They must yield to societal and constitutional recognition of expanding frontiers of family life and intimate relationships. Our Constitution guarantees not only dignity and equality, but also freedom of religion and belief. What is more, section 15(3) of the Constitution foreshadows and authorises legislation that recognises marriages concluded under any tradition or a system of religious, personal or family law. Such legislation is yet to be passed in regard to Islamic marriages.”[1] (Footnotes omitted.)

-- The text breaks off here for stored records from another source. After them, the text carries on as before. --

DFT results

Within LDA, La2AgSi3 in P-6m2, #187 is found to have a ΔEf of -0.65 eV/atom.
Tl4BaTe3 in I4/mcm, #140 was studied in r2SCAN+rVV10, where its ΔEf equals -0.77 eV/atom.
Al2CO in I-42d was studied in r2SCAN+rVV10, where its ΔEf equals -1.43 eV/atom.
Within r²SCAN, Be2VN3 in P1, #1 is found to have a ΔEf of -1.08 eV/atom.
Within r2SCAN+U, LaTiAsO6 in P6322 is found to have a ΔEf of -2.83 eV/atom.
VTcTe in F-43m, #216 was studied in r2SCAN+rVV10, where its ΔEf equals -0.09 eV/atom.
Within r2SCAN+rVV10, Mg2ZrS3 in P-3m1, #164 is found to have a ΔEf of -1.62 eV/atom.
Within HSE06, Li3Nb3MoRu4Ge4 in R3m, #160 is found to have a ΔEf of -0.52 eV/atom.
Within optB86b-vdW, SrSe2 in P6_3/mmc, #194 is found to have a ΔEf of -1.19 eV/atom.
FeSb2C6O6F12 in P4/mnc, #128 was studied in r2SCAN+U+rVV10, where its ΔEf equals -1.63 eV/atom.
Within r²SCAN, CaBi2O4 in C2/c, #15 is found to have a ΔEf of -1.88 eV/atom.
Ca3Lu2Ta2Mo3O20 in C2/c, #15 was studied in HSE06, where its ΔEf equals -2.86 eV/atom.
YTiRuO6 in P2_1/c, #14 was studied in r²SCAN, where its ΔEf equals -2.66 eV/atom.
Within r2SCAN+U, MnTe2O5 in P4_2/nbc, #133 is found to have a ΔEf of -1.44 eV/atom.
TiNb2Al in P4_2/mmc, #131 was studied in r²SCAN, where its ΔEf equals -0.23 eV/atom.
In experiments on RhGa3 (P42/mnm), the formation enthalpy is -179 kJ/mol (by direct synthesis calorimetry). Within r²SCAN, RhGa3 in P4_2/mnm, #136 is found to have a ΔEf of -0.43 eV/atom.
Within r²SCAN, Ga4BiSb3 in I-42m, #121 is found to have a ΔEf of -0.18 eV/atom.
Within r²SCAN, TmMgGa in P-62m, #189 is found to have a ΔEf of -0.55 eV/atom.
Within r²SCAN, Cs2SiP2 in Ibam, #72 is found to have a ΔEf of -0.62 eV/atom.
Within r²SCAN, Ni2CrWO8 in P2, #3 is found to have a ΔEf of -1.74 eV/atom.
KBa3POTe in I4mm was studied in r²SCAN, where its ΔEf equals -1.79 eV/atom.
Within r2SCAN+rVV10, NaBi3 in Cmmm, #65 is found to have a ΔEf of -0.15 eV/atom.
Within r2SCAN+rVV10, Ge2Te in Cmcm, #63 is found to have a ΔEf of 0.01 eV/atom.
Within r2SCAN+rVV10, CaMg3Ge4As8 in P-4, #81 is found to have a ΔEf of -0.36 eV/atom.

First-principles data

Crystal, Symmetry, Method, Remark, Average electron effective mass [m0]
ordered Zn0.75Cd0.25S0.25Se0.5Te0.25, Cm, DFT-PBEsol, -, 0.09
Zn2BN2Cl, C2/c, DFT (r2SCAN), -, 0.38
CsRbTe, P42/mmc, DFT (r2SCAN), -, 0.33
CaB2ZrO6, R-3c, WC, -, 1.90
ordered PbHg0.5Zn1.5O3, P3m1, hybrid DFT (HSE06), -, 0.30
MgHgZn2Te4, P-4m2, DFT-PBEsol, -, 0.07
Cs4BeSb2, R-3m, DFT-PBEsol, -, 0.29
ZnIn2S2Se2, P1, DFT-PBEsol, -, 0.14
Cd3Sc3P3SeS2, Cm, DFT (r2SCAN), doubtful, 0.59
ordered Ba0.5Ca0.5F2, Cmcm, r2SCAN+D3(BJ), -, 0.67
MgLa2SiO6, R-3, DFT-PBEsol, -, 1.01
Cd5S3SeTe, Imm2, DFT (r2SCAN), -, 0.12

Calculated properties

With GGA-PBEsol, we obtain for HgAl5Nb6Hf3 (Cmmm) (near pair) an electronic density of states near the Fermi level (within about 0.4 eV) of 0.755 states/eV per atom and a defect–defect interaction energy (negative if attractive) of 0.016 eV.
First-principles data

compound & space group & system & method & remark & result & measured \\
\hline
KYHf2Se6 & Amm2 & - & MACE-MPA-0 (machine-learned potential) & - & volume 28.9 Å3/atom & - \\
antiperovskite ZnFe$_{3}$C & - & - & r²SCAN & doubtful: it includes the strain energy of another functional's geometry & formation energy per atom 0.15 eV/atom & - \\
Mg3ZnS4 & P-6m2 & - & PBE+D4 & - & calculated band gap 1.63 eV & - \\
GaCuO$_{2}$ & P3m1 & - & LDA & without LO-TO splitting & highest phonon wavenumber at q = 0 (without LO–TO splitting) 600 cm⁻¹ & GaCuO2 (rhombohedral delafossite, R-3m): highest zone-centre phonon = 729 cm⁻¹ (Raman spectroscopy) \\
GeSi7 & P-43m & -3.6% biaxial strain in the (001) plane & PET-MAD-S 1.6 (machine-learned potential) & without LO-TO splitting & highest phonon wavenumber at q = 0 (without LO–TO splitting) 530 cm⁻¹ & - \\
Sr2NbTiO6 & P4/mmm & - & r2SCAN+SOC & - & electronic DOS in a window of about ±0.2 eV centered on the Fermi energy 0.207 states/eV per atom & - \\
In$_{2}$Sn & Fm-3m & - & PBE & - & theoretical density 6.029 g/cm^3; average nearest-neighbour interatomic distance 3.147 Å; a 7.267 Å; average distance from the Sn site to its 8 nearest neighbors 3.147 Å & - \\
Sc$_{3}$BPb & Pm-3m & - & PBEsol & - & electronic DOS in a window of about ±0.2 eV centered on the Fermi energy 0.278 states/eV per atom & - \\
A15 GaMo$_{3}$ & Pm-3n & - & PBEsol & - & volume 14.8 Å3/atom & volume = 15.05 Å³/atom (35 K, diffraction) \\
CuCo$_{3}$ & I4/mmm & under biaxial strain of +0.8% in the (110) plane & PBEsol & - & a 3.507 Å; unit cell dimension c 7.047 Å; theoretical density 9.208 g/cm^3; average nearest-neighbour interatomic distance 2.462 Å; minimum distance from Co to its nearest neighbors 2.462 Å; longest Co bond length in the first coordination shell 2.498 Å & - \\
CoV2Se4 & C2/m & +2% uniaxial strain along [100] & PET-OMAD-S (machine-learned potential) & - & volume 16.1 Å3/atom & - \\
MgHgZn2S4 & P3m1 & +1.2% biaxial strain in the (0001) plane & PBE & - & strain perpendicular to the (0001) plane -0.838 % & - \\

Crystal, Case, Method, Remark, Result
"tetragonal (P42/nmc) HfO2 with Y on 12.5% of the cation sites and compensating vacancies on 3.12% of the O sites, with the dopants clustered on neighbouring sites", "no applied stress or strain, modeled with a Hf28Y4O62 cell", r²SCAN+rVV10, "the cell is held, and may deform if free", "Z*(Y), mean 3.93 e; Z*(Hf), mean 5.23 e; Z*(O), mean -2.61 e"
"Hf0.5Zr0.5O2 (polar orthorhombic, No. 29) doped with Y on 6.25% of cation sites and F on 3.12% of anion sites", "fully relaxed, single Hf15Zr15Y2O62F2 SQS", r²SCAN+rVV10, -, "Z*(Y), mean 3.97 e; Z*(Hf), mean 5.22 e; Z*(Zr), mean 5.29 e; Z*(O), mean -2.62 e; Z*(F), mean -1.56 e"
monoclinic P21/c Hf0.5Zr0.5O2 co-doped with Y (6.25%) and Ta (6.25%) on the cation sublattice, "fully relaxed, single Hf14Zr14Y2Ta2O64 SQS", r²SCAN+rVV10, -, "Z*(Y), mean 3.97 e; Z*(Hf), mean 5.19 e; Z*(Zr), mean 5.27 e; Z*(Ta), mean 6.27 e; Z*(O), mean -2.61 e"
"Y,Ta-codoped polar orthorhombic ZrO2 (Pca2₁) with 6.25% Y and 6.25% Ta on the cation sites", "(001) epitaxial film, +2% biaxial strain, alloy modeled by one Zr28Y2Ta2O64 SQS", r²SCAN+rVV10, -, "Z*(Y), mean 4.02 e; Z*(Zr), mean 5.37 e; Z*(Ta), mean 6.26 e; Z*(O), mean -2.67 e"
"Pca2₁ Hf0.5Zr0.5O2 with 12.5% Y on cation sites, compensated by vacancies on 3.12% of O sites", "(001) epitaxial film, -2% biaxial strain, alloy modeled by one Hf14Zr14Y4O62 SQS", r²SCAN+rVV10, -, "Z*(Y), mean 3.96 e; Z*(Hf), mean 5.16 e; Z*(Zr), mean 5.28 e; Z*(O), mean -2.61 e"
polar orthorhombic (Pca21) Hf0.5Zr0.5O2 with Y on 6.25% of the cation sites and compensating vacancies on 1.56% of the O sites, "(001) film at -3% biaxial strain, one quasi-random Hf15Zr15Y2O63 cell", r²SCAN+rVV10, -, "Z*(Y), mean 4.02 e; Z*(Hf), mean 5.22 e; Z*(Zr), mean 5.31 e; Z*(O), mean -2.63 e"
"Hf0.5Zr0.5O2 in the tetragonal P42/nmc structure with Y replacing 6.25% of the cations, charge-balanced by vacancies on 1.56% of the O sites", "fully relaxed, single Hf15Zr15Y2O63 SQS", r²SCAN+rVV10, -, "Z*(Y), mean 3.98 e; Z*(Hf), mean 5.28 e; Z*(Zr), mean 5.39 e; Z*(O), mean -2.67 e"
polar orthorhombic (Pca21) Hf0.5Zr0.5O2 with Y on 12.5% of the cation sites and Nb on 12.5% of the cation sites, "stress-free, one quasi-random Hf12Zr12Y4Nb4O64 cell", r²SCAN+rVV10, -, "Z*(Y), mean 4.01 e; Z*(Hf), mean 5.28 e; Z*(Zr), mean 5.38 e; Z*(Nb), mean 6.23 e; Z*(O), mean -2.64 e"
Hf0.5Zr0.5O2 in the tetragonal P42/nmc phase with 6.25% yttrium and 6.25% tantalum substitution on the cation sublattice, "epitaxially strained to the (001) plane of the polar phase at 0% biaxial strain, in its own lowest-energy orientation, single Hf14Zr14Y2Ta2O64 SQS", r²SCAN+rVV10, -, "Z*(Y), mean 4.00 e; Z*(Hf), mean 5.30 e; Z*(Zr), mean 5.40 e; Z*(Ta), mean 6.16 e; Z*(O), mean -2.66 e"
"P42/nmc Hf0.5Zr0.5O2 containing 3.12 cation% Y, 3.12 cation% Sc and compensating vacancies on 1.56% of O sites", "fully relaxed, single Hf15Zr15YScO63 SQS", r²SCAN+rVV10, -, "Z*(Y), mean 3.98 e; Z*(Hf), mean 5.30 e; Z*(Zr), mean 5.38 e; Z*(Sc), mean 3.89 e; Z*(O), mean -2.67 e"
ZrO2 in the tetragonal P42/nmc phase with 12.5% yttrium and 12.5% niobium substitution on the cation sublattice, "fully relaxed, single Zr24Y4Nb4O64 SQS", r²SCAN+rVV10, -, "Z*(Y), mean 4.06 e; Z*(Zr), mean 5.47 e; Z*(Nb), mean 5.97 e; Z*(O), mean -2.68 e"
"tetragonal (P42/nmc) ZrO2 with Y on 12.5% of the cation sites and compensating vacancies on 3.12% of the O sites, with the dopants filling adjacent cation planes in turn, normal to the polar phase's b axis", "stress-free, Zr28Y4O62 cell", r²SCAN+rVV10, "the tetragonal cell is distorted, and is tetragonal only on average", "Z*(Y), mean 4.02 e; Z*(Zr), mean 5.35 e; Z*(O), mean -2.68 e"
"monoclinic (P21/c) HfO2 with Y on 3.12% of the cation sites, Gd on 3.12% of the cation sites and compensating vacancies on 1.56% of the O sites", "stress-free, one quasi-random Hf30YGdO63 cell", r²SCAN+rVV10, -, "Z*(Y), mean 3.93 e; Z*(Hf), mean 5.11 e; Z*(Gd), mean 3.96 e; Z*(O), mean -2.56 e"
"tetragonal (P42/nmc) Hf0.5Zr0.5O2 with Y on 6.25% of the cation sites, Ti on 3.12% of the cation sites and compensating vacancies on 1.56% of the O sites", "stress-free, one quasi-random Zr15Hf14Y2TiO63 cell", r²SCAN+rVV10, -, "Z*(Y), mean 4.00 e; Z*(Hf), mean 5.31 e; Z*(Zr), mean 5.37 e; Z*(Ti), mean 4.92 e; Z*(O), mean -2.66 e"
P21/c monoclinic phase of ZrO2 with Y dopants at 6.25% of cation sites and charge-neutralizing O vacancies at 1.56% of sites, "epitaxially strained to the (111) plane of the polar phase at +2% biaxial strain, in its own lowest-energy orientation, single Zr30Y2O63 SQS", r²SCAN+rVV10, -, "Z*(Y), mean 3.95 e; Z*(Zr), mean 5.28 e; Z*(O), mean -2.64 e"
"Y,Ti-codoped polar orthorhombic (Pca2_1) HfO2 with Y on 6.25% and Ti on 3.12% of the cation sites and compensating vacancies on 1.56% of the O sites", "fully relaxed, single Hf29Y2TiO63 SQS", r²SCAN+rVV10, -, "Z*(Y), mean 4.01 e; Z*(Hf), mean 5.19 e; Z*(Ti), mean 4.82 e; Z*(O), mean -2.59 e"
P21/c monoclinic phase of HfO2 with Y dopants at 6.25% of cation sites and charge-neutralizing O vacancies at 1.56% of sites, "fully relaxed, single Hf30Y2O63 SQS", r²SCAN+rVV10, -, "Z*(Y), mean 3.91 e; Z*(Hf), mean 5.10 e; Z*(O), mean -2.55 e"
"P42/nmc ZrO2 containing 12.5 cation% Y, 6.25 cation% Ti and compensating vacancies on 3.12% of O sites", "fully relaxed, single Zr26Y4Ti2O62 SQS", r²SCAN+rVV10, "the tetragonal cell is distorted, and is tetragonal only on average; the cell is held, and may deform if free", "Z*(Y), mean 3.99 e; Z*(Zr), mean 5.42 e; Z*(Ti), mean 5.12 e; Z*(O), mean -2.69 e"
"Y,Nb-codoped polar orthorhombic HfO2 (Pca2₁) with 3.12% Y and 3.12% Nb on the cation sites", "fully relaxed, single Hf30YNbO64 SQS", r²SCAN+rVV10, -, "Z*(Y), mean 4.02 e; Z*(Hf), mean 5.21 e; Z*(Nb), mean 6.15 e; Z*(O), mean -2.60 e"
"Y,Ta-codoped polar orthorhombic ZrO2 (Pca2₁) with 6.25% Y and 6.25% Ta on the cation sites", "fully relaxed, single Zr28Y2Ta2O64 SQS", r²SCAN+rVV10, -, "Z*(Y), mean 4.03 e; Z*(Zr), mean 5.38 e; Z*(Ta), mean 6.28 e; Z*(O), mean -2.68 e"
"P42/nmc Hf0.5Zr0.5O2 containing 6.25 cation% Y, 6.25 cation% Sc and compensating vacancies on 3.12% of O sites", "fully relaxed, single Hf14Zr14Y2Sc2O62 SQS", r²SCAN+rVV10, "the tetragonal cell is distorted, and is tetragonal only on average", "Z*(Y), mean 3.95 e; Z*(Hf), mean 5.22 e; Z*(Zr), mean 5.35 e; Z*(Sc), mean 3.95 e; Z*(O), mean -2.64 e"
"Y:ZrO2, tetragonal P42/nmc, 6.25% cation-site substitution with 1.56% compensating and 3.12% additional uncompensated O-site vacancies", "fully relaxed, single Zr30Y2O61 SQS", r²SCAN+rVV10, -, "Z*(Y), mean 4.02 e; Z*(Zr), mean 5.31 e; Z*(O), mean -2.74 e"
"Y,Ce-codoped polar orthorhombic (Pca2_1) ZrO2 with Y on 12.5% and Ce on 6.25% of the cation sites and compensating vacancies on 3.12% of the O sites", "fully relaxed, single Zr26Y4Ce2O62 SQS", r²SCAN+rVV10, the polar phase is strongly distorted, "Z*(Y), mean 3.99 e; Z*(Zr), mean 5.35 e; Z*(Ce), mean 5.27 e; Z*(O), mean -2.67 e"
"HfO2 (polar orthorhombic, No. 29) doped with Y on 6.25% of cation sites and F on 3.12% of anion sites", "fully relaxed, single Hf30Y2O62F2 SQS", r²SCAN+rVV10, -, "Z*(Y), mean 3.96 e; Z*(Hf), mean 5.17 e; Z*(O), mean -2.58 e; Z*(F), mean -1.55 e"
"P42/nmc ZrO2 containing 6.25 cation% Y, 3.12 cation% Si and compensating vacancies on 1.56% of O sites", "fully relaxed, single Zr29Y2SiO63 SQS", r²SCAN+rVV10, -, "Z*(Y), mean 3.99 e; Z*(Zr), mean 5.40 e; Z*(Si), mean 3.35 e; Z*(O), mean -2.67 e"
Simulation summary

fluorite-type In2Au(311) surface, thickness t = 7.9 Å | DFT (LDA) | density of states within about 0.2 eV of the Fermi energy: 0.454 states/eV per atom
Sr2RhGa6, (10-10) film, about 10 Å thick (on the ordered crystal's own axes), with In for the outermost Ga | DFT (r2SCAN) | density of states within about 0.2 eV of the Fermi energy: 0.458 states/eV per atom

[108]The special provisions of section 15(3) are anchored in a section of the Constitution dedicated to protecting freedom of religion, belief and opinion. In this sense they acknowledge the right to be different in terms of the principles governing family life. The provision is manifestly designed to allow Parliament to adopt legislation, if it so wishes, recognising, say, African traditional marriages, or Islamic or Hindu marriages, as part of the law of the land, different in character from, but equal in status to general marriage law. Furthermore, subject to the important qualification of being consistent with the Constitution, such legislation could allow for a degree of legal pluralism under which particular consequences of such marriages would be accepted as part of the law of the land. The section “does not prevent” legislation recognising marriages or systems of family or personal law established by religion or tradition. It is not peremptory or even directive, but permissive. It certainly does not give automatic recognition to systems of personal or family law not accorded legal status by the common law, customary law or statute. Whether or not it could be extended to same-sex marriages, which might not easily be slotted into the concept of marriage or systems of personal or family law “under any tradition”, it


  1. Id at paras 74–5.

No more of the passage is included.